What is Ketamine Chic?

Named after the 1990s fashion movement of heroin chic, ketamine chic (or, K-chic) is the modern-day answer. Where heroin chic glamorized a style characterized by pale, skeletal, and sickly models, ketamine chic is a punch in the face of color, plastic, and maximalism. 

Inspired by the inherently abstract nature of capitalism (you’re telling me these tokens determine everything about your quality of life? And that’s only because we as humans decided so?), ketamine chic embraces capitalism for all its absurdities. Think ugg boots paired with minion t-shirts paired with a shock of blue hair dye. Trends live and die at an alarming rate in our digital age, and K-chic seems to embrace the kitschiness of last week’s memes.

While K-chic is primarily a fashion movement, this aesthetic has bled into other art forms. Most notably, photography, filmmaking, and music have arguably followed suit. 

Capitalism, answer for your landfill

The trash-wearing pop culture zombies of ketamine chic expose a seedy underbelly to a consumerist society. When the wheel of ‘hot’ and ‘dated’ spins at breakneck speeds, a matching cycle of merchandise and garbage takes hold. After all, exploiting the general public’s current interests is a quick and easy way to capture hearts, minds, and wallets.

However, it’s undeniable that it’s getting hard to keep up.

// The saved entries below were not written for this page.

DFT results

Ti₂Al₅Si [P4/mmm, #123] by GGA-PBE => modulus of elasticity in shear 91 GPa, Young's modulus 214 GPa
Ta₆GaSn [Pm3̄, #200] by GGA-PBE => modulus of elasticity in shear 26 GPa, Young's modulus 74 GPa
K₂NaPuF₈ [I4/mmm, #139] by r²SCAN => modulus of elasticity in shear 18 GPa, Young's modulus 46 GPa
V₇B₆S₆ [R3̄, #148] by GGA-PBE => modulus of elasticity in shear 111 GPa, Young's modulus 262 GPa
K2Cr(BO3)2 [R-3m] by r2SCAN+rVV10 => modulus of elasticity in shear 34.5 GPa, Young's modulus 92.5 GPa
UMo₂B₆ [Immm, #71] by r²SCAN => modulus of elasticity in shear 183 GPa, Young's modulus 441 GPa
Mn₃GeC [Pm3̄m, #221] by r²SCAN => modulus of elasticity in shear 62 GPa, Young's modulus 154 GPa
UGeSe [P4/nmm, #129] by r²SCAN => modulus of elasticity in shear 52.5 GPa, Young's modulus 130 GPa
CeThN₂ [P4/nmm, #129] by r²SCAN => modulus of elasticity in shear 86.2 GPa, Young's modulus 218 GPa
PtAu₇In₂ [Amm2, #38], spin polarization neglected by r²SCAN => modulus of elasticity in shear 22 GPa, Young's modulus 62 GPa
NaMo₂O₄ [Pnma, #62] by r2SCAN+rVV10 => modulus of elasticity in shear 110 GPa, Young's modulus 274 GPa
NiCdSb₂ [P3̄m1, #164], spin polarization neglected by r²SCAN => modulus of elasticity in shear 28 GPa, Young's modulus 75 GPa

Unless you live glued to TikTok, you might be scrabbling to stay in the know. The result of this is a cataclysmic pit of rejects. Harry Potter tees post-Rowlinggate, cottagecore dresses, and studded emo boots: all fall victim to an eventual fall in popularity and rise in disinterest. Humans are social animals. We will always want to be included in the ingroup, it’s part of our instincts. And if that means buying the hottest new purse or jacket or pair of jeans or hairclip or pair of shoes or necklace? We do it.

The end result is much darker than being untrendy. Currently, the fashion industry is the world’s number one largest polluter, producing even more waste than the oil and gas industry. Harmful microfibers, dyes, and plastics are dumped into our seas at a staggering rate. And that impact is only set to increase. The hard truth is that these microtrends, priming us to buy a million garments we’ll only wear once, are actually killing us.

Dead trends become undead lifestyles

K-chic, however, offers an alternative to the hellish loop of consumption and trash. The ketamine chic enjoyer lives to their own internal rhythm. Resisting the call of whatever’s palatable, fashionable, or even easy, the movement prioritises the dated, the blasé, the chaotic. What one may call last year’s jacket, K-chic calls beautiful. One man’s trash, etcetera.

Is this really enough to stop our world from literally bursting into flames in the next 50 years? No, of course not. Individual lifestyle changes are unlikely to save us from climate change. Can a mass spread of new public sentiment change how we consume and, by extension, how we are sold to? It’s difficult to say. Is ketamine chic itself just another fad that’s doomed to fade from public consciousness the second something more exciting pulls up to the party? I hope that ketamine chic, fittingly, refuses to die, rising again in a new wave of post-meta irony.

Maybe there’s something we can all learn from the audacity of K-chic.